▶ EXERCISE AIM: Only the lines from the beginning of the data below through the line containing "Within PBE+D3, Ca2N" belong in the response, each copied exactly.
== Segment start ==
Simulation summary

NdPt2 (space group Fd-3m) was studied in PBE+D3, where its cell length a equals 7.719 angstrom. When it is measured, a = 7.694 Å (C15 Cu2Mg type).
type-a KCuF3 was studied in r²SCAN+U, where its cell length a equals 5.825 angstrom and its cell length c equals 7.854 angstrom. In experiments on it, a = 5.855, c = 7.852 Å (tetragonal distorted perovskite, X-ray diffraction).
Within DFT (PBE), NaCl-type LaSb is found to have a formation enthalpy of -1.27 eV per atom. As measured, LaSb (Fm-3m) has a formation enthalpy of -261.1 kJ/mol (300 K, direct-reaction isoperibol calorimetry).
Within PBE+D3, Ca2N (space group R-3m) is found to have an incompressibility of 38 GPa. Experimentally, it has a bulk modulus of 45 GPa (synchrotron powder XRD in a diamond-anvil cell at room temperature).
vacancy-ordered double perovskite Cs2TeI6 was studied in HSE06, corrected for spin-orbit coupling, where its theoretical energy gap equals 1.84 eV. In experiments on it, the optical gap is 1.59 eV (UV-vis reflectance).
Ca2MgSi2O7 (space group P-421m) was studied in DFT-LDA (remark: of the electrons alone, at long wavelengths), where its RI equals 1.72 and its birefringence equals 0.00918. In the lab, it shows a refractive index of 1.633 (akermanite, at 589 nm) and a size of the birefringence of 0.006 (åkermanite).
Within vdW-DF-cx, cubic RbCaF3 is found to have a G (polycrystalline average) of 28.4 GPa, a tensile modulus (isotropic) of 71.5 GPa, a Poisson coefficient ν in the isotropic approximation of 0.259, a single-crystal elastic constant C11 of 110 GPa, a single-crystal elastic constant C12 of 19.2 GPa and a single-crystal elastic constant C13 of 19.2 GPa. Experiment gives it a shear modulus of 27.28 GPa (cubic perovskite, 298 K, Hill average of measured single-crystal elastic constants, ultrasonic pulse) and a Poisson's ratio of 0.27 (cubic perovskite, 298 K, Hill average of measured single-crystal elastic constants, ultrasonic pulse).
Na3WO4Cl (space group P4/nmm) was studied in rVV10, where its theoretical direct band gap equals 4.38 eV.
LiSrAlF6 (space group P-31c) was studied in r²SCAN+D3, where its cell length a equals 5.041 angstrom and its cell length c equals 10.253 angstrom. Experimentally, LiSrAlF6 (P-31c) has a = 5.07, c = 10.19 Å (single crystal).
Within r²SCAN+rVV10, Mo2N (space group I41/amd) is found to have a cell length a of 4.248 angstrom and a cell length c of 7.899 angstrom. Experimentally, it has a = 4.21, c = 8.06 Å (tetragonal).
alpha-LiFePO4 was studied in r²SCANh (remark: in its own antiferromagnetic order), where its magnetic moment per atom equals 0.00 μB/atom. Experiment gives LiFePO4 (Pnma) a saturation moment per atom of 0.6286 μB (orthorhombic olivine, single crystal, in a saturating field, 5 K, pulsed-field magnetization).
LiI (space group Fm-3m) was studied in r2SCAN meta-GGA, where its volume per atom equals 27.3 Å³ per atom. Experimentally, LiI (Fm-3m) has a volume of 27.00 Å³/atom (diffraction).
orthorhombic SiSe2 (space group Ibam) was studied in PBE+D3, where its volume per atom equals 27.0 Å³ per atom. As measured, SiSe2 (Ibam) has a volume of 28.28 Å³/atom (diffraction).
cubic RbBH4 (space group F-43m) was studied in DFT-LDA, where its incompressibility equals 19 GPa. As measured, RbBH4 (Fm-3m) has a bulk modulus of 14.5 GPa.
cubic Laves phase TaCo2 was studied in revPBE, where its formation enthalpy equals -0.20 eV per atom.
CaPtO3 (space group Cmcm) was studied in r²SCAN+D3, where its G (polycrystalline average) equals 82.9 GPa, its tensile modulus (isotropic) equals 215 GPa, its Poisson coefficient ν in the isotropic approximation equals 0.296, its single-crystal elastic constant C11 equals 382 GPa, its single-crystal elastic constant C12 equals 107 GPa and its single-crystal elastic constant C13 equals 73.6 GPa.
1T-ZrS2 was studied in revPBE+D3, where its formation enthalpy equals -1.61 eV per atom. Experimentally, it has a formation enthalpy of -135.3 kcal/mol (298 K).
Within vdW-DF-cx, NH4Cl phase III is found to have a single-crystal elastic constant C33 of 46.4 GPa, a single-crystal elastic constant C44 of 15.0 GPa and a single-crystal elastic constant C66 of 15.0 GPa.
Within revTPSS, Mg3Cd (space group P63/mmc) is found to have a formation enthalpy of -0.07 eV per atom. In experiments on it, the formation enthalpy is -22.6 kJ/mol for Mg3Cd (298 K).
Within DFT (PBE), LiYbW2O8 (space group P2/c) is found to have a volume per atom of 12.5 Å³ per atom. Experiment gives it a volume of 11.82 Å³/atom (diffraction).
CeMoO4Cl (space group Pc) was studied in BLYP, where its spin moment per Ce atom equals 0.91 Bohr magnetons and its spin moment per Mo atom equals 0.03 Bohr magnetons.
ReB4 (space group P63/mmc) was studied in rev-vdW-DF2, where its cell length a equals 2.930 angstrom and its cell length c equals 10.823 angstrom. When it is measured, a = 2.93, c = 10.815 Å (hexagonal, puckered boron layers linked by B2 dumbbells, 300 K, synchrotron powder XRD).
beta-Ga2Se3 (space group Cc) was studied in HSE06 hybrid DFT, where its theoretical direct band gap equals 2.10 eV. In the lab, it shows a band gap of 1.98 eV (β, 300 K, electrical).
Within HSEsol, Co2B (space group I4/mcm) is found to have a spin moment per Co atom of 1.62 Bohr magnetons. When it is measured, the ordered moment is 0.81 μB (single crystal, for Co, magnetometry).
== Segment end ==
▶ SOLUTION FOR THIS EXERCISE:
Simulation summary

NdPt2 (space group Fd-3m) was studied in PBE+D3, where its cell length a equals 7.719 angstrom. When it is measured, a = 7.694 Å (C15 Cu2Mg type).
type-a KCuF3 was studied in r²SCAN+U, where its cell length a equals 5.825 angstrom and its cell length c equals 7.854 angstrom. In experiments on it, a = 5.855, c = 7.852 Å (tetragonal distorted perovskite, X-ray diffraction).
Within DFT (PBE), NaCl-type LaSb is found to have a formation enthalpy of -1.27 eV per atom. As measured, LaSb (Fm-3m) has a formation enthalpy of -261.1 kJ/mol (300 K, direct-reaction isoperibol calorimetry).
Within PBE+D3, Ca2N (space group R-3m) is found to have an incompressibility of 38 GPa. Experimentally, it has a bulk modulus of 45 GPa (synchrotron powder XRD in a diamond-anvil cell at room temperature).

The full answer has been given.